I'm Starting To Feel Good About Myself

Let me rephrase that title as I've always felt good about some aspect of my life or another. And because I have a very supportive family, I don't think I've had a day in my life that I haven't felt smart. I might not always feel pretty or thin or like a good cook, but I've always felt intelligent. And that's a great trait to have. Especially when you're job hunting.

Because I have good friends and colleagues that have given me good references on linkedin and via phone, and who have helped me craft my resume, I'm actually getting some really good traction in LA. As previously blogged about, I've had an interview already. It went well. As well as those things that go. One thing I learned from doing interviews myself is that sometimes the most qualified candidate is not necessarily the best fit for the other personalities on the team. It's really a crap shoot and now that I've been lucky enough to be on the other side, I know this and don't get pissed off. Before when I'd interview for a job and didn't get it, I'd be really mad--like "how could they NOT like me?". They might very well have liked me but already had someone like me on their staff. It's not personal and I'm mature enough to know that now.

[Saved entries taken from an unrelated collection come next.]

Predictions of a model fitted to DFT for known or invented materials.

At the ML-DFT-r2SCAN level, a Sc5Si3/CdTe(110) Schottky junction shows an interface energy of -0.1 J/m².
According to ML-DFT-r2SCAN, a WIr/Si(111) Schottky junction has an interface energy of -0.1 J/m².
At the ML-DFT-r2SCAN level, an YB12/ZnO(10-10) Schottky junction shows an interface energy of -0.1 J/m².
According to ML-DFT-r2SCAN, a Ta2Ni/InGaP2(001) Schottky junction has an interface energy of 0.1 J/m².
At the ML-DFT-r2SCAN level, a Ti3Pt/CdS(0001) Schottky junction shows an interface energy of -0.9 J/m².
According to ML-DFT-r2SCAN, a Ti3Sb/AlAs(001) Schottky junction has an interface energy of 0.3 J/m².
At the ML-DFT-r2SCAN level, ErGa2 on Ga2AsSb(001) shows an interface energy of 0.4 J/m².
At the ML-DFT-r2SCAN level, TiAl3 on BeTe(001) shows an interface energy of 1.0 J/m².
According to ML-DFT-r2SCAN, an Ag3Sb/AlGaN2(0001) Schottky junction has an interface energy of 1.4 J/m².
According to ML-DFT-r2SCAN, a Hf3Si2/AlGaN2(10-10) Schottky junction has an interface energy of 0.5 J/m².
At the ML-DFT-r2SCAN level, TaN on ZnTe(001) shows an interface energy of -0.5 J/m².
At the ML-DFT-r2SCAN level, a CaAg/SiGe(001) Schottky junction shows an interface energy of -0.3 J/m².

Values estimated by a neural network for real and hypothetical materials (not first-principles results)

## RhHfAl6 (P4/mmm)
ML-r2SCAN meta-GGA results
reflectance (λ = 550 nm): 55.2 %

## gold vanadium phosphide (AuV$_{2}$P$_{2}$) (I4/mmm)
ML-r2SCAN meta-GGA results
reflectance (λ = 550 nm): 49.7 %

Values estimated by a neural network (not first-principles results).

RhTe$_{2}$/single-layer GeSe / ML-r2SCAN+rVV10 / unrelaxed work of separation 0.40 J/m²
orthorhombic barium aluminum sulfide (Cccm, #66) / ML-DD-r2SCANH with spin-orbit coupling / estimated band gap 5.75 eV
trigonal La$_{3}$Nb$_{3}$O$_{18}$Si$_{2}$Ti (P312, #149) / ML-r²SCAN (remark: without LO-TO splitting) / highest zone-center phonon 958 cm⁻¹
cubic CdSc$_{2}$Te$_{4}$ (Fd$\bar{3}$m, #227) / ML-r2SCAN+rVV10 / formation energy -1.17 eV per atom
monoclinic Cr$_{2}$NiTe$_{2}$ (C2/c, #15) / ML-r²SCAN / bulk modulus 56 GPa
tetragonal TlSe (211) on a monoclinic HfS$_{3}$ (001) substrate / ML-r2SCAN+rVV10 (remark: this method failed a lab check) / work of separation 0.25 J/m²
MnBPO4(OH)2 (Cmcm) / ML-r2SCAN+U / bulk modulus 95 GPa
(102) tetragonal AgAlFe$_{2}$Se$_{4}$ surface (I$\bar{4}$2m, #121) / ML-r2SCAN+rVV10 / ionization energy 5.36 eV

monoclinic SnPu2O6 (space group Cm, No. 8) | ML-r²SCAN | predicted band gap E_g 0.77 eV
WSi2(001) (I4/mmm) contact on Cs2PbCl6(111) (Fm-3m) | ML-r2SCAN+rVV10 with HSE06 band edges (remark: this method failed a lab check) | n-SBH -0.06 eV
triclinic Cu3AuS2 (space group P1, No. 1), temperature: 300 | ML-r2SCAN+rVV10 | Tr(κ_L)/3 of the isotopically pure material at 300 K (BTE, r2SCAN functional) 0.94 W m⁻¹ K⁻¹
a-Ag12P79Te9 | ML-r2SCAN+rVV10 (remark: a learned potential made the glass) | formation energy per atom 0.12 eV/atom
HfPt3 deposited on AlGaN2(10-10) | ML-r²SCAN | areal energy density of the interface 1.77 J m-2
tetragonal Y2FeNi3Bi4 (space group P-4m2, No. 115) | ML-r²SCAN | G 24.3 GPa
Al0.5625Ga0.4375P0.6875Sb0.3125/SiGe (Ge content 87.5%) heterojunction on GaAs(110) | ML-HSE06 + spin-orbit coupling (remark: this method failed a lab check) | conduction band offset E_c(Si0.125Ge0.875) − E_c(Al0.5625Ga0.4375P0.6875Sb0.3125) -0.06 eV
rhombohedral NiZrN2 (space group R-3m, No. 166) | ML-r²SCAN | predicted band gap E_g 1.11 eV
amorphous 59La2O3-41Al2O3 (mol%) | ML-r²SCAN (remark: a learned potential made the glass) | static relative permittivity 18.9
V4Ga3Sn3Rh2 (space group P-62m) | ML-r²SCAN | ρ(300 K) 106 μΩ-cm
YNiBi(100) (F-43m) on top of Rb2TeCl6(100) (Fm-3m) | ML-r2SCAN+rVV10 with HSE06 band edges | valence band offset E_v(YNiBi) − E_v(Rb2TeCl6) 2.89 eV
crystalline HfC/amorphous HfSiO4 gate stack | ML-r²SCAN (remark: a learned potential made the glass) | unrelaxed W_ad 1.23 J m-2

Properties predicted by machine learning for materials that may not exist (not simulated directly):

[ML-r²SCAN+rVV10] Ru2Si (001) [Pnma] covered by aluminum antimonide (110) [F-43m], coincidence cell 2 (remark: this method failed a lab check): separation work = 2.38 J/m2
Surrogate-model predictions for possibly hypothetical materials (not calculations)

According to ML-DFT-r2SCAN, Y$_{24}$Al$_{4}$Co$_{2}$Pd$_{3}$ (I4/mmm) has a plasma frequency of 1.4 eV.
According to ML-PBEsol+U, Fr$_{2}$S$_{2}$O$_{7}$ (P-1) (remark: without LO-TO splitting) has a highest zone-center phonon of 1246 cm-1.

ML-DFT-r2SCAN gives Ba$_3$Sb$_2$O$_9$ (space group R-3c, #167) (for T = 300 K) an isotopically pure lattice thermal conductivity of 1.56 W/(m K).
ML-DFT-r2SCAN predicts that a-Ge$_{20}$Te$_{63}$Se$_{17}$ (remark: a learned potential made the glass) has a static dielectric constant of 22.6.
ML-DFT-HSE06 predicts that Ba3PoO6 (space group P1) has an estimated band gap of 3.14 eV.
ML-r²SCAN+rVV10 gives a neutral Li-site vacancy (VLi) in Li$_2$MnCdTePbSe$_5$ (space group R3m, #160) (under lithium-rich conditions) a formation energy of 2.76 eV.
ML-DFT-HSE06 predicts that the (010) face of Cs$_3$La$_2$YO$_6$ (space group C2/m, #12) (from the bulk band edges) has an ionization potential of 3.54 eV.
ML-DFT-r2SCAN predicts that the (110) face of TiRh$_2$Au (space group P4/mmm, #123) has a surface energy of 2.16 J/m2.
ML-r²SCAN+rVV10 gives H2MnNb2 (space group P-3) a formation energy of -0.15 eV/atom.
ML-r²SCAN+rVV10 predicts that the 1L-α-In$_2$Se$_3$ (octahedral indium down)/bismuth(0001) interface has a unrelaxed work of separation of 0.35 J/m².
ML-HSE06 + spin-orbit coupling predicts that Al0.8125Ga0.1875As0.25P0.75/In0.9375Ga0.0625P on GaAs(001) (remark: this method failed a lab check) has an electron barrier from the first layer into the second of -0.05 eV.
ML-r²SCAN+rVV10 gives a cubic lead selenide (110)/cubic lead titanate (110) stack (remark: this method failed a lab check) a work of separation of 0.75 J/m².
ML-r²SCAN+D3 predicts that a-Sb$_5$Si$_5$S$_{90}$ (remark: a learned potential made the glass) has a formation energy of -0.06 eV/atom.
ML-r²SCAN+rVV10 with HSE06 band edges gives the hexagonal beryllium oxide (10-10)/tetragonal zinc phosphide (100) heterojunction a valence offset (film less substrate) of -4.29 eV.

Estimates, from a fitted model

The standard ML-estimated linear thermal expansion coefficient of CdIn6Sn10 is 17.2 10⁻⁶/K.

Estimates, from a fitted model

For each compound: ML-estimated unit-cell parameter c [Angstrom]; ML-estimated melting temperature [K]; ML-estimated Young's modulus [GPa]
tetragonal EuAl4P2Rh (No. 123) is 9.86 1575 130
O8P3Sb (I-42m) is 9.64 770 46
rhombohedral Mo3.76Er0.24Ru2Se8 (No. 148) is 13.24 1422 80
tetragonal Pd2CeB2C (No. 139) is 9.99 1875 180
tetragonal Mg0.5Ni0.5HF (No. 136) is 6.04 926 110
ErMnPSe (P4/nmm) is 9.06 1680 77
Lu3Co22 (I41/amd) is 7.36 1628 170
rhombohedral BiInCa2O6 (No. 146) is 15.34 1938 160
tetragonal Cs8Mg8O23 (No. 139) is 11.74 1113 59
tetragonal TiNa3F7 (No. 127) is 7.67 839 53
rhombohedral Bi1.24Sb0.76Te1.9Se1.1 (No. 166) is 32.82 897 50
LiSn4Rh0.95Ru0.05 (I4/mcm) is 11.05 1008 110
SCuBi (P63/mmc) is 13.33 853 36
Be2Ho2GeO7 melilite is 4.967 1977 220
tetragonal Sc2Sr3H2O5 (No. 139) is 20.34 1807 150
hexagonal Sc0.86Nb0.14Al2 (No. 194) is 10.03 1633 170
AlCrRu (P4/nmm) is 7.23 1845 270
hexagonal PbInY (No. 194) is 8.81 1269 72
tetragonal CsAsBrF3 (No. 121) is 9.17 475 14
rhombohedral YSi3H6 (No. 155) is 12.93 739 61
trigonal ReK3O5 (No. 144) is 10.06 1050 41
hexagonal Ni0.98S0.02Sb (No. 194) is 5.95 1393 140
NaNdSe2 (R-3m) is 21.17 1651 59
hexagonal WAlDy3Se9 (No. 173) is 6.72 1437 63
DySnPt2 (P63/mmc) is 9.98 1918 140
trigonal Hg2BaAs2 (No. 164) is 8.58 1036 62
trigonal Dy2TeS2 (No. 164) is 11.16 1944 73
Ge3Bi2Se9 (P63/m) is 14.79 947 34
tetragonal V0.16Si0.84O2 (No. 136) is 5.86 1684 410
rhombohedral Mg2V2SrO8 (No. 148) is 13.19 1561 130
hexagonal Eu3Si12Ir4 (No. 194) is 8.43 1656 170
CsBrCu5P2Se10 (P-3) is 9.98 920 40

Estimates from a network trained on simulations for known or invented materials

ML-r2SCAN run on TiVO4 (211) (I23), from the bulk band edges finished: ionisation energy = 6.07 eV
ML-HSE06 run on SrAlSe(AsSe4) (P21/c), (100)-oriented surface, from the bulk band edges finished: ionisation energy = 6.02 eV
ML-r2SCAN run on GeMoO4 (101) (P-1), from the bulk band edges finished: ionisation energy = 5.92 eV
ML-HSE06 run on Rh2O3(II)-type In2O3 (001), from the bulk band edges finished: ionisation energy = 7.77 eV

Approximate values from a learned model for real and hypothetical materials (not simulated directly)

When the junction between Al<sub>0.125</sub>Ga<sub>0.875</sub>As and Al<sub>0.375</sub>Ga<sub>0.625</sub>As<sub>0.5</sub>P<sub>0.5</sub> (substrate: GaAs(001)) is calculated with ML-HSE06 + SOC, the estimated E<sub>g</sub>(Al<sub>0.375</sub>Ga<sub>0.625</sub>As<sub>0.5</sub>P<sub>0.5</sub>) is 1.8 eV.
Estimates, from a fitted model

# ML-estimated formation enthalpy [eV/atom]; ML-estimated linear thermal expansion coefficient [10⁻⁶/K]
CoIn | -0.03 14.2
CaH4Br2O2 | -1.52 26.8
CeOs2 | -0.26 6.9
K3MoN3 | -0.48 24.8
Y2NiSe4 | -1.57 13.2
Ti2H | -0.27 10.2
K2Ca2O3 | -2.41 18.1
AsGa3 | -0.14 14.3
Co2O3 (cobalt(III) oxide) (P-3m1) | -1.24 8.5
AlFe2 | -0.21 12.7
KCCl5 | -0.91 43.0
Cs3HO | -0.89 29.0
Sn4Rh3 | -0.50 11.7
GdFe2Co3 | -0.17 10.3
Tm2Cu3Se3O15 | -1.56 8.9
Fm-3m TaSi0.4681B0.5279 | -0.67 6.9
CsZnF3 | -2.86 20.6
Al13N2 | -0.21 14.2
Li3Na(WSe4)2 | -0.78 24.2
TaI5 (tantalum pentaiodide) | -0.47 31.1
LiLa4NO9 | -3.02 14.6
RhIO | -0.64 13.5
V1.078In0.05S2 | -1.01 14.7
CCo | 0.11 8.9
Y5As3 | -1.38 11.9
MnAg | 0.02 17.2
SnV4Se4S4 | -0.90 12.3
Be2Si | -0.08 7.5
SiNiO3 | -2.38 10.0
K3NbP2O9 | -2.65 24.7
Pt3Sn4 | -0.54 12.0
EuCoO3 | -2.42 9.8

Task: estimate the ML-r2SCAN result for ScMoO4F [P21/c, no. 14].
Answer: effective hole mass 4 m_e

At the ML-r2SCAN+U level, BaCdO$_3$ (R$\bar{3}$m) shows a predicted bandgap of 1.38 eV. At the ML-HSE06 + SOC level, Si0.25Ge0.75/GaAs0.5P0.375Sb0.125 on Si0.75Ge0.25(001) (remark: this method failed a lab check) shows a ΔE$_v$ (Si$_{0.25}$Ge$_{0.75}$ relative to GaAs$_{0.5}$P$_{0.375}$Sb$_{0.125}$) of 0.25 eV. According to ML-r2SCAN with hybrid band edges, amorphous B1O1.29N0.14 on monolayer WSe2 (remark: a learned potential made the glass; this method failed a lab check) has a ΔE$_c$ (B$_1$O$_{1.29}$N$_{0.14}$ relative to WSe$_2$) of 2.66 eV. According to ML-r2SCAN+rVV10 with HSE06 band edges, GeAsSe(001) [Pnna]/NaYS$_2$(10$\bar{1}$4) [R$\bar{3}$m] has a ΔE$_v$ (GeAsSe relative to NaYS$_2$) of -0.29 eV. According to ML-r2SCAN+rVV10, Rb$_3$MnS$_3$ (P2$_1$/c) (at 300 K) has a lattice thermal conductivity κ$_l$ in the absence of isotopic disorder of 0.60 W m-1 K-1. According to ML-r2SCAN, Zr$_6$FeAl$_2$/Ga$_2$AsSb(001) has an areal energy density of the interface of -0.43 J/m2. At the ML-r2SCAN with HSE06 band edges level, a V$_{\mathrm{S}}$ center in Ac$_2$Si$_2$S$_7$ (Cm) (remark: further charges may be stable) shows an acceptor ionization energy (−/0) of 3.23 eV. At the ML-r2SCAN with HSE06 band edges level, a Mg$_{\mathrm{La}}$ center in La$_3$AlO$_6$ (R$\bar{3}$) (in the growth that favours it most) (remark: further charges may be stable) shows a defect formation energy E^f for a mid-gap Fermi level of 0.89 eV. According to ML-r2SCAN, the (100) surface of LaZr4TiCo4Cu2 (P4/mcc) has a WF of 3.52 eV. According to ML-r2SCAN+rVV10, GdI$_3$ (Cmcm) has a shear modulus of elasticity of 10.7 GPa. At the ML-HSE06 + SOC level, In0.9375Ga0.0625Sb/In0.6875Al0.125Ga0.1875Sb on GaSb(001) (remark: this method failed a lab check) shows a ΔE$_v$ (In$_{0.9375}$Ga$_{0.0625}$Sb relative to In$_{0.6875}$Al$_{0.125}$Ga$_{0.1875}$Sb) of 0.13 eV. At the ML-DD-RSH-CAM level, a Fe$_{\mathrm{Sc}}$ center in CaFeScO$_4$ (Pmc2$_1$) (remark: further charges may be stable) shows a (0/+) charge transition level above the VBM of 0.96 eV.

But today was a good day. I got a phone interview scheduled for one position, got a second online personality assessment for another position, got an email reading that I will be scheduled for a face to face interview for another position AND got a freelance gig that's gonna be fun in the mean time. Not too shabby for someone who doesn't know a lot of people in LA. And next week I'm heading down the LA American Heart Association office to offer my services and time to volunteer. I didn't think I'd do it, but after thinking about it, I realized it could be a great way to meet some new contacts and get an expert's (aka the Communications Director's) opinion on ad and PR agencies in the market.

So, I'm feeling good about myself and my future here. Although right at this second, the only thing making me feel sad is the incessant "Visit Music City: Music Calls Us Home" ads that are playing during the Music City Bowl right now. The photos are all from places within 3 miles of my old stomping grounds. Damn you, ESPN, for your nostalgic intros! Miss you, Nashville and Nashville Friends!!!